Tax Covenants and Warranties

G The classic tax covenant sticks closely to the underlying tax cash flows and therefore ignores the impact of deferred taxation provisions, but does not do the same with deferred taxation assets. This apparent inconsistency is partly reconciled by various protections to the Sellers in respect of Corresponding Savings and Sellers’ Reliefs. However there is no protection provided to the Buyer from the tax covenant in the event that deferred tax liabilities are underprovided. The Buyer may therefore find that the tax charge in the accounts after Completion is greater than he had anticipated due to this factor.

1Introduction

1.1 The most common error in the first draft of the tax covenant is the simplest: the tax covenant has not been correctly modified so that it reflects the nature of the transaction.

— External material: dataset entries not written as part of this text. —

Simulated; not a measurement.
{"material": "amorphous Ta₈₉Y₁₁ oxide", "nominal_atomic_percent": {"O": 70.5, "Ta": 26.25, "Y": 3.24}, "how_its_cells_were_made": "The learned potential PET-MAD-S 1.6 cooled 6 melts of about 102 atoms (starting temperature 4100 to 4500 K) at 91 to 99 K/ps, with its pressure corrected to DFT's, to 45% of their starting temperature, and then to 300 K in a few ps. VASP, in r²SCAN+rVV10 without spin, then relaxed each glass's atoms and volume at 0 K. Springs kept the hot anions from pairing. So fast a quench leaves more disorder than a real glass has, and the composition may really crystallise or unmix.", "cell": "Number 3 of 6. One cell's values scatter about the glass's.", "atoms_in_the_cell": {"O": 72, "Ta": 27, "Y": 3}, "structure": {"method": "A learned potential's quench, last relaxed in r²SCAN+rVV10 by our DFT code.", "cubic_cell_side_angstrom": 11.327, "positions_angstrom": {"O": [[5.38, 3.14, 2.37], [1.96, 4.6, 8.28], [7.6, 1.8, 3.03], [5.14, 6.66, 10.98], [7.25, 9.47, 1.0], [6.19, 0.57, 5.38], [10.66, 6.12, 4.46], [11.28, 9.13, 8.6], [9.82, 9.64, 10.77], [2.96, 11.21, 2.36], [8.9, 8.0, 5.44], [4.33, 9.89, 4.59], [1.6, 0.6, 4.43], [9.38, 8.83, 2.55], [8.59, 10.49, 6.02], [2.31, 6.57, 0.18], [7.8, 6.86, 0.71], [7.25, 4.29, 0.83], [5.76, 1.52, 8.2], [1.29, 5.67, 6.14], [7.25, 9.4, 3.8], [1.69, 0.33, 8.36], [6.09, 9.11, 9.94], [4.34, 10.94, 11.02], [8.6, 1.72, 7.65], [0.81, 5.63, 2.28], [6.0, 6.87, 8.06], [2.07, 7.62, 8.15], [6.08, 2.26, 10.81], [8.67, 7.33, 9.38], [9.94, 4.58, 6.83], [5.37, 4.48, 9.44], [2.09, 7.55, 3.97], [7.61, 0.13, 10.2], [5.52, 7.55, 2.27], [4.11, 5.61, 6.55], [0.97, 9.79, 1.71], [3.79, 5.47, 2.19], [6.43, 3.51, 6.46], [3.07, 2.41, 10.01], [3.65, 0.79, 6.41], [8.89, 2.65, 5.37], [8.12, 6.43, 3.17], [8.66, 2.05, 0.77], [10.02, 0.06, 1.56], [9.51, 0.34, 4.05], [11.0, 7.71, 0.38], [1.8, 10.04, 6.42], [3.47, 8.79, 1.18], [3.97, 3.11, 7.6], [1.56, 1.07, 0.63], [11.05, 0.77, 6.49], [6.22, 9.85, 7.12], [10.01, 5.27, 0.56], [0.03, 2.14, 2.71], [4.21, 3.08, 5.15], [3.73, 9.36, 8.39], [5.58, 5.28, 4.33], [10.65, 7.04, 7.33], [1.05, 4.01, 11.3], [1.63, 2.67, 6.25], [5.78, 7.85, 5.56], [9.29, 3.73, 2.75], [2.86, 2.83, 2.72], [6.09, 0.5, 1.37], [7.77, 5.61, 6.3], [1.82, 9.9, 10.34], [11.17, 9.46, 4.49], [8.12, 3.96, 8.91], [0.06, 6.28, 9.73], [10.98, 2.02, 9.79], [2.57, 4.68, 4.44]], "Ta": [[6.01, 9.95, 5.18], [0.99, 6.19, 8.0], [8.61, 5.16, 1.79], [10.51, 9.64, 1.22], [4.29, 4.15, 3.48], [9.45, 1.71, 2.55], [5.23, 1.89, 6.4], [7.31, 7.95, 2.19], [4.86, 2.77, 9.4], [9.38, 9.56, 4.46], [9.32, 0.92, 6.01], [9.6, 6.32, 5.98], [1.27, 2.34, 10.57], [1.77, 1.42, 2.7], [8.28, 3.63, 7.01], [1.79, 9.69, 8.37], [6.72, 2.26, 1.38], [10.27, 8.04, 9.81], [5.84, 6.11, 6.04], [4.04, 6.94, 1.02], [0.56, 5.88, 0.42], [2.78, 4.16, 6.5], [6.35, 10.65, 11.2], [2.78, 10.4, 0.56], [5.44, 8.67, 8.31], [1.74, 0.76, 6.47], [1.23, 6.0, 4.1]], "Y": [[8.73, 1.98, 9.86], [7.01, 5.84, 10.05], [2.13, 9.73, 4.07]]}}, "density": {"method": "The volume that VASP's r²SCAN+rVV10 gave after the learned potential's quench.", "known_error": "It was 4% from the measured density (root mean square) in 45 oxide glasses and dense films.", "g_per_cm3": 7.2}, "thermal_conductivity": {"method": "Calculated by the harmonic theory of Allen and Feldman, in r²SCAN+rVV10 without spin, by our plane-wave PAW DFT code. That relaxed the cell's atoms again at its volume, to 0.003 eV/Å, and found its force constants by perturbation theory, at 500 eV and Γ. They were interpolated to 4×4×4 wavevectors, with the long-ranged forces of the Born charges. A mode's diffusivity sums its couplings to the others by the heat flux, and we gave that sum's delta function a Gaussian's standard deviation of 1 meV, which is four spacings of the lower half of the modes. The modes have Bose–Einstein statistics, and the structure is frozen at every temperature. Anharmonicity, the long free paths of sound waves, any electrons' heat and a film's interfaces are left out.", "known_error": "It usually reads low, and it failed its check on films. For about 55 bulk oxide glasses at room temperature, it gave a median 0.8 of the measured value, and 0.65 to 1.1 for eight in ten. About a quarter of those were measured as diffusivities, which we multiplied by our own heat capacities. For 19 oxide and nitride films the median was 0.8 too, but that range was 0.5 to 1.6, and it predicted the changes between one laboratory's films no better than assuming none. In–Zn and In–Ga–Zn oxides read 0.45 to 0.75, and no oxide of Hf or Zr could be checked. Other temperatures are nearly unchecked, and the cold values can be much lower still, as Si₃N₄'s was at 100 K.", "cautions": ["Some of these results are doubtful; see the notes after them."], "at_300_k_w_per_m_k": 0.727, "along_x_y_and_z_at_300_k_w_per_m_k": [0.792, 0.74, 0.648], "by_temperature_w_per_m_k": {"100 K": 0.411, "150 K": 0.533, "200 K": 0.618, "250 K": 0.68, "300 K": 0.727, "400 K": 0.789, "500 K": 0.826, "600 K": 0.849}, "notes_on_the_results": {"cautions": ["In this cell, some interpolated modes away from Γ are imaginary, and are left out."]}}, "dielectric_response": {"method": "Perturbation theory in r²SCAN+rVV10 by our DFT code, on a shifted 2×2×2 mesh, with the ions' part from the harmonic modes at Γ. One soft mode can dominate that part in a cell.", "known_error": "These weren't themselves checked against measurements. In 356 oxide cells both constants were a median 2% above those of a method in VASP, whose static constant erred by about 25% against measured oxides. That one was 1.6 to 1.8 times too high for five of nine films with much La or Zr, and only 0.4 to 0.6 of the four highest measured constants, those of Nb₂O₅, SrTa₂O₆, LaLuO₃ and a bismuth borate.", "electronic_dielectric_constant": 4.12, "static_dielectric_constant": 18.5, "mean_born_charges_e": {"O": -2.46, "Ta": 6.06, "Y": 4.47}}, "run_times": ["r²SCAN+rVV10 relaxation, perturbation theory with a field and Allen–Feldman sums in our DFT code (102 atoms): 661 s on 16 vCPUs (Intel Xeon)."]}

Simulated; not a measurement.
{"formula": "CeOF", "space_group": "P4/nmm", "property": "orbital make-up of the electronic states", "method": {"name": "r²SCAN+U (U = 1 eV on Ce), with Löwdin's projections of the states", "program": "dft", "known_error": "We haven't tested it with a U on an f shell, and without a U another choice of orbitals often changes a share by 10 to 60% of itself, and typically moves a centre by 0.1 eV, or by 0.3 for an early metal's d and 0.7 for a metal's p."}, "notes": ["The DFT code projects the states on free atoms' orbitals, made orthogonal by Löwdin's method, and our own script averages over energy, so counts and shares are approximate.", "A shell's centre is the mean energy of the middle 80% of its filled states, over all its element's atoms, and its marks are the means around their 10% and 90% points. Its count includes its share of the bonds, so a formally empty shell has one too.", "What a shell has below the lowest energy that is counted, as in the 2s bands of N, O and F, is left out, so its count can be short.", "Energies are from the valence-band top, and states are counted down to −12 eV. A shell may have gaps between its marks, so its centre is a mean and needn't be a level. Weight in a distant band can pull a mark far out, and the centre too.", "The U lowers the filled states of the shell that it acts on and raises the empty ones, so these figures depend on its size.", "The shares of the highest filled and the lowest empty state are means over any states that are degenerate with them. Those within 0.3 eV can differ, since a flatter band nearby can outweigh that state.", "The rest of the states lies in shells that aren't named, such as most elements' outer s, or in no orbital, as between the atoms. Most metals' empty p shells aren't projected on, so their neighbours' counts and shares take in part of that weight.", "The d shell of Ce is wide enough to take in part of the neighbours' states, so its weight in the filled states can be too high.", "These states are calculated without spin–orbit coupling, which would split Ce 4f.", "The remaining notes are on the crystal's structure and ground state.", "In our tests on UO₂, CeO₂ and CeF₃, the gap in r²SCAN+U was about 1 to 3 eV too narrow (against the measured gaps in Chen and Kaltsoyannis, J. Phys. Chem. C 126, 11426, 2022; Lukens et al., Chemical Science, 2023; and Itoh et al., Journal of Luminescence, 2009).", "r²SCAN+U can choose the wrong magnetic order, or give one to a crystal that really has none."], "caution": "The crystal's structure or ground state is in some doubt; see the notes after the results.", "values": {"filled_shells": {"Ce 5d": {"electrons_per_atom": 1.1, "centre_eV": -5.24, "lower_mark_eV": -7.2, "upper_mark_eV": -3.8}, "Ce 4f": {"electrons_per_atom": 1.2, "centre_eV": -0.51, "lower_mark_eV": -4.1, "upper_mark_eV": -0.1}, "O 2p": {"electrons_per_atom": 4.7, "centre_eV": -4.12, "lower_mark_eV": -4.9, "upper_mark_eV": -3.3}, "F 2p": {"electrons_per_atom": 5.5, "centre_eV": -6.66, "lower_mark_eV": -7.3, "upper_mark_eV": -5.7}}, "shares_within_0.3_eV_of_the_valence_band_top_percent": {"Ce 4f": 97, "O 2p": 1, "Ce 5d": 1, "F 2p": 1}, "shares_within_0.3_eV_of_the_conduction_band_bottom_percent": {"Ce 4f": 94, "Ce 5d": 5, "O 2p": 1, "F 2p": 1, "the rest": 1}, "shares_of_the_highest_filled_state_percent": {"Ce 4f": 92, "O 2p": 4, "F 2p": 2, "Ce 5d": 1, "the rest": 1}, "shares_of_the_lowest_empty_state_percent": {"Ce 4f": 83, "Ce 5d": 14, "F 2p": 1, "O 2p": 1, "the rest": 1}, "other_spins_edge_below_the_valence_band_top_eV": 3.05, "other_spins_edge_above_the_conduction_band_bottom_eV": 0.44, "top_and_bottom_have_opposite_spins": false}, "structure": {"origin_choice": 2, "cell": {"a": 4.034, "c": 5.77}, "sites": [["Ce", "2c", 0.25, 0.25, 0.215], ["O", "2a", 0.75, 0.25, 0], ["F", "2b", 0.75, 0.25, 0.5]], "relaxed_in": "r²SCAN+U (U = 1 eV on Ce)", "starting_structure": "a calculated one from the Materials Project"}, "ground_state": {"method": "r²SCAN+U", "program": "dft", "energy_above_hull_meV_per_atom": 0, "magnetic_order": "ferromagnetic", "kind_of_order_is_decided_in_this_method": false}, "notes_on_the_results": {"notes": ["The remaining notes are on the crystal's structure and ground state.", "The magnetic order is undecided, since the lowest states are too close to rank with confidence.", "An order of the f orbitals shifts atoms by up to 0.04 Å, which is averaged out in the structure that is given.", "The electrons with a U may settle in several states, and this is the lowest that a search found in this cell."]}, "run_times": {"this_property": ["r²SCAN+U single point with density of states (6 atoms, 180 k-points, 1,960-point k-mesh for the density of states, spin-polarised): 61 s on 16 vCPUs (Intel Xeon)."]}}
bonds and of the H's loss, with zero-point terms, HSE06 was 0.35 eV off on average (16% of their size). That missed our marks, but beat predicting no change between like cases. The others' mean misses were: HISS 0.36 eV (17%), r²SCAN 0.39 eV (18%). At the Si and Ge of a channel, its barriers counted from H₂ in the gas were on average 0.33 eV too low (21%), and its energies to free an H atom 0.48 eV too high (18%). Those are all in Si, SiGe, SiC or SiO₂, and no other material's, passivant's or step's energy was checked."], "members": [{"member": "0%: a dangling bond on N, backed by three Ga, with GaN", "note": "In HSE06 and r²SCAN the H that is given off ends bonded to Si230, and not as a free atom. In HSE06 and r²SCAN the start lies under 0.03 eV below the top, and so is hardly a minimum.", "HSE06": -1.17, "HISS": -1.11, "LC-ωPBE": -1.13, "r²SCAN": -1.07, "r²SCAN+rVV10": -1.07, "RPBE": -1.05}, {"member": "25%: a dangling bond on N, backed by three Ga, with Al₀.₂₅Ga₀.₇₅N", "note": "In HSE06 and r²SCAN the H that is given off ends bonded to Si230, and not as a free atom. In HSE06 and r²SCAN the start lies under 0.03 eV below the top, and so is hardly a minimum.", "HSE06": -1.15, "HISS": -1.09, "LC-ωPBE": -1.11, "r²SCAN": -1.05, "r²SCAN+rVV10": -1.05, "RPBE": -1.03}], "agreement": {"margin": 0.05, "all methods": {"on_each_member's_sign": {"agree": 2, "disagree": 0}, "on_each_pair's_order": {"agree": 0, "disagree": 0, "too_close_to_tell": 1}}, "HISS against HSE06": {"on_each_member's_sign": {"agree": 2, "disagree": 0}, "on_each_pair's_order": {"agree": 0, "disagree": 0, "too_close_to_tell": 1}, "mean_difference": 0.06, "mean_absolute_difference_as_percent_of_the_mean_size": 5.2, "mean_absolute_difference_in_changes_between_members_as_percent_of_their_mean_size": null}, "LC-ωPBE against HSE06": {"on_each_member's_sign": {"agree": 2, "disagree": 0}, "on_each_pair's_order": {"agree": 0, "disagree": 0, "too_close_to_tell": 1}, "mean_difference": 0.04, "mean_absolute_difference_as_percent_of_the_mean_size": 3.4, "mean_absolute_difference_in_changes_between_members_as_percent_of_their_mean_size": null}, "r²SCAN against HSE06": {"on_each_member's_sign": {"agree": 2, "disagree": 0}, "on_each_pair's_order": {"agree": 0, "disagree": 0, "too_close_to_tell": 1}, "mean_difference": 0.1, "mean_absolute_difference_as_percent_of_the_mean_size": 8.6, "mean_absolute_difference_in_changes_between_members_as_percent_of_their_mean_size": null}, "r²SCAN+rVV10 against HSE06": {"on_each_member's_sign": {"agree": 2, "disagree": 0}, "on_each_pair's_order": {"agree": 0, "disagree": 0, "too_close_to_tell": 1}, "mean_difference": 0.1, "mean_absolute_difference_as_percent_of_the_mean_size": 8.6, "mean_absolute_difference_in_changes_between_members_as_percent_of_their_mean_size": null}, "RPBE against HSE06": {"on_each_member's_sign": {"agree": 2, "disagree": 0}, "on_each_pair's_order": {"agree": 0, "disagree": 0, "too_close_to_tell": 1}, "mean_difference": 0.12, "mean_absolute_difference_as_percent_of_the_mean_size": 10.3, "mean_absolute_difference_in_changes_between_members_as_percent_of_their_mean_size": null}}}, {"quantity": "the top's height over the separated reactants, with the site neutral, any molecule in the gas and any carrier at the band edge of the material that each member names, in eV", "methods_and_checks": ["Plane-wave PAW DFT, with waves that fade out about a cutoff of 510 eV and end at 561, the one k-point (¼, ¼, ¼) and 0.01 eV of Gaussian smearing. A learned potential proposed each route, and r²SCAN and HSE06 each relaxed its ends and its elastic band. The other hybrids are single points on HSE06's path, and the other functionals on r²SCAN's. Each member has its own lowest route, so the partner atoms can differ, as well as what the series changes. A route has a start and an end. Each is this route's own local minimum, with the reactants or the products side by side, and their lowest form can lie well under it. A site alone was relaxed once from the clean stack's structure, with no search for lower forms. A separate search found a neutral form over 0.1 eV lower in HSE06 for 36 of 135 vacancies and 2 of 177 dangling bonds, by 0.55 eV on average (43% of the top's height over the separated parts) and up to 1.8. Against 10 measured activation energies of H₂'s reaction with dangling bonds and of the H's loss, with zero-point terms, HSE06 was 0.35 eV off on average (16% of their size). That missed our marks, but beat predicting no change between like cases. The others' mean misses were: HISS 0.36 eV (17%), r²SCAN 0.39 eV (18%). At the Si and Ge of a channel, its barriers counted from H₂ in the gas were on average 0.33 eV too low (21%), and its energies to free an H atom 0.48 eV too high (18%). Those are all in Si, SiGe, SiC or SiO₂, and no other material's, passivant's or step's energy was checked."], "members": [{"member": "0%: a dangling bond on N, backed by three Ga, with GaN", "note": "In HSE06 and r²SCAN the H that is given off ends bonded to Si230, and not as a free atom. In HSE06 and r²SCAN the start lies under 0.03 eV below the top, and so is hardly a minimum.", "HSE06": 0.83, "HISS": 0.84, "LC-ωPBE": 0.86, "r²SCAN": 0.79, "r²SCAN+rVV10": 0.68, "RPBE": 1.2}, {"member": "25%: a dangling bond on N, backed by three Ga, with Al₀.₂₅Ga₀.₇₅N", "note": "In HSE06 and r²SCAN the H that is given off ends bonded to Si230, and not as a free atom. In HSE06 and r²SCAN the start lies under 0.03 eV below the top, and so is hardly a minimum.", "HSE06": 0.84, "HISS": 0.85, "LC-ωPBE": 0.87, "r²SCAN": 0.8, "r²SCAN+rVV10": 0.68, "RPBE": 1.2}], "agreement": {"margin": 0.05, "all methods": {"on_each_member's_sign": {"agree": 2, "disagree": 0}, "on_each_pair's_order": {"agree": 0, "disagree": 0, "too_close_to_tell": 1}}, "HISS against HSE06": {"on_each_member's_sign": {"agree": 2, "disagree": 0}, "on_each_pair's_order": {"agree": 0, "disagree": 0, "too_close_to_tell": 1}, "mean_difference": 0.01, "mean_absolute_difference_as_percent_of_the_mean_size": 1.2, "mean_absolute_difference_in_changes_between_members_as_percent_of_their_mean_size": null}, "LC-ωPBE against HSE06": {"on_each_member's_sign": {"agree": 2, "disagree": 0}, "on_each_pair's_order": {"agree": 0, "disagree": 0, "too_close_to_tell": 1}, "mean_difference": 0.03, "mean_absolute_difference_as_percent_of_the_mean_size": 3.6, "mean_absolute_difference_in_changes_between_members_as_percent_of_their_mean_size": null}, "r²SCAN against HSE06": {"on_each_member's_sign": {"agree": 2, "disagree": 0}, "on_each_pair's_order": {"agree": 0, "disagree": 0, "too_close_to_tell": 1}, "mean_difference": -0.04, "mean_absolute_difference_as_percent_of_the_mean_size": 4.8, "mean_absolute_difference_in_changes_between_members_as_percent_of_their_mean_size": null}, "r²SCAN+rVV10 against HSE06": {"on_each_member's_sign": {"agree": 2, "disagree": 0}, "on_each_pair's_order": {"agree": 0, "disagree": 0, "too_close_to_tell": 1}, "mean_difference": -0.155, "mean_absolute_difference_as_percent_of_the_mean_size": 18.6, "mean_absolute_difference_in_changes_between_members_as_percent_of_their_mean_size": null}, "RPBE against HSE06": {"on_each_member's_sign": {"agree": 2, "disagree": 0}, "on_each_pair's_order": {"agree": 0, "disagree": 0, "too_close_to_tell": 1}, "mean_difference": 0.365, "mean_absolute_difference_as_percent_of_the_mean_size": 43.7, "mean_absolute_difference_in_changes_between_members_as_percent_of_their_mean_size": null}}}, {"quantity": "the reaction energy between the separated reactants and products, in eV", "methods_and_checks": ["Plane-wave PAW DFT, with waves that fade out about a cutoff of 510 eV and end at 561, the one k-point (¼, ¼, ¼) and 0.01 eV of Gaussian smearing. A learned potential proposed each route, and r²SCAN and HSE06 each relaxed its ends and its elastic band. The other hybrids are single points on HSE06's path, and the other functionals on r²SCAN's. Each member has its own lowest route, so the partner atoms can differ, as well as what the series changes. A route has a start and an end. Each is this route's own local minimum, with the reactants or the products side by side, and their lowest form can lie well under it. A site alone was relaxed once from the clean stack's structure, with no search for lower forms. A separate search found a neutral form over 0.1 eV lower in HSE06 for 36 of 135 vacancies and 2 of 177 dangling bonds, by 0.55 eV on average (43% of the top's height over the separated parts) and up to 1.8. Against 10 measured activation energies of H₂'s reaction with dangling bonds and of the H's loss, with zero-point terms, HSE06 was 0.35 eV off on average (16% of their size). That missed our marks, but beat predicting no change between like cases. The others' mean misses were: HISS 0.36 eV (17%), r²SCAN 0.39 eV (18%). At the Si and Ge of a channel, its barriers counted from H₂ in the gas were on average 0.33 eV too low (21%), and its energies to free an H atom 0.48 eV too high (18%). Those are all in Si, SiGe, SiC or SiO₂, and no other material's, passivant's or step's energy was checked."], "members": [{"member": "0%: a dangling bond on N, backed by three Ga, with GaN", "note": "In HSE06 and r²SCAN the H that is given off ends bonded to Si230, and not as a free atom. In HSE06 and r²SCAN the start lies under 0.03 eV below the top, and so is hardly a minimum.", "HSE06": -0.21, "HISS": -0.3, "LC-ωPBE": -0.37, "r²SCAN": 0.05, "r²SCAN+rVV10": 0.01, "RPBE": 0.29}, {"member": "25%: a dangling bond on N, backed by three Ga, with Al₀.₂₅Ga₀.₇₅N", "note": "In HSE06 and r²SCAN the H that is given off ends bonded to Si230, and not as a free atom. In HSE06 and r²SCAN the start lies under 0.03 eV below the top, and so is hardly a minimum.", "HSE06": -0.2, "HISS": -0.29, "LC-ωPBE": -0.36, "r²SCAN": 0.07, "r²SCAN+rVV10": 0.03, "RPBE": 0.31}], "agreement": {"margin": 0.05, "all methods": {"on_each_member's_sign": {"agree": 0, "disagree": 2}, "on_each_pair's_order": {"agree": 0, "disagree": 0, "too_close_to_tell": 1}}, "HISS against HSE06": {"on_each_member's_sign": {"agree": 2, "disagree": 0}, "on_each_pair's_order": {"agree": 0, "disagree": 0, "too_close_to_tell": 1}, "mean_difference": -0.09, "mean_absolute_difference_as_percent_of_the_mean_size": 43.9, "mean_absolute_difference_in_changes_between_members_as_percent_of_their_mean_size": null}, "LC-ωPBE against HSE06": {"on_each_member's_sign": {"agree": 2, "disagree": 0}, "on_each_pair's_order": {"agree": 0, "disagree": 0, "too_close_to_tell": 1}, "mean_difference": -0.16, "mean_absolute_difference_as_percent_of_the_mean_size": 78.0, "mean_absolute_difference_in_changes_between_members_as_percent_of_their_mean_size": null}, "r²SCAN against HSE06": {"on_each_member's_sign": {"agree": 0, "disagree": 1, "too_close_to_tell": 1}, "on_each_pair's_order": {"agree": 0, "disagree": 0, "too_close_to_tell": 1}, "mean_difference": 0.265, "mean_absolute_difference_as_percent_of_the_mean_size": 129.3, "mean_absolute_difference_in_changes_between_members_as_percent_of_their_mean_size": null}, "r²SCAN+rVV10 against HSE06": {"on_each_member's_sign": {"agree": 0, "disagree": 0, "too_close_to_tell": 2}, "on_each_pair's_order": {"agree": 0, "disagree": 0, "too_close_to_tell": 1}, "mean_difference": 0.225, "mean_absolute_difference_as_percent_of_the_mean_size": 109.8, "mean_absolute_difference_in_changes_between_members_as_percent_of_their_mean_size": null}, "RPBE against HSE06": {"on_each_member's_sign": {"agree": 0, "disagree": 2}, "on_each_pair's_order": {"agree": 0, "disagree": 0, "too_close_to_tell": 1}, "mean_difference": 0.505, "mean_absolute_difference_as_percent_of_the_mean_size": 246.3, "mean_absolute_difference_in_changes_between_members_as_percent_of_their_mean_size": null}}}]}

1.2 There are a number of ways that transactions can be struck: two of the most common bases are:

1.2.1 the consideration is agreed, based on the innate value of the business, and there are to be no Completion Accounts. The Sellers warrant to deliver at least the level of net assets as shown by the Last Accounts. There are provisions that no distributions or “leakage” will be taken from the Company in the stub period from the Last Accounts to Completion. Implicit in this structure is that the Company has a value which does not vary month by month: by way of example if the company is generating profits before tax of £1 million a year, on a rising trend, the value agreed between the Buyer and the Sellers may be £7 million. If this value includes a significant goodwill component, it will be considered that this value does not vary week by week and month by month: the value of the company has been agreed and it is not expected to alter within a time- span of say 6 months. The fact that the net assets will be gradually increased in that period as profits are made and retained is not sufficiently material to vary the perception of the £7 million value. The price is agreed in say February and it remains the price in May; 1.2.2 the positive or negative goodwill component of the deal is agreed, but the actual consideration is to be determined by Completion Accounts. The Sellers can withdraw profits from the Company within certain limits but such withdrawals automatically lead to a price adjustment through the mechanism of the Completion Accounts. This approach is therefore linking the price payable for the shares very closely to the increases or decreases in the net assets as the transaction proceeds: if the managing director, in an act of low cunning, buys his wife’s car from the company for a price markedly below the book amount just prior to Completion, this act leads to an adjustment to the Consideration. This approach of Completion Accounts is very appropriate for smaller transactions, notably those where the Sellers are less sophisticated. 1.3 The pricing structures in 1.2.1 and 1.2.2 are mutually exclusive. The standard tax covenant precedent used by the Buyer’s solicitors has to be modified to be consistent with these alternative structures.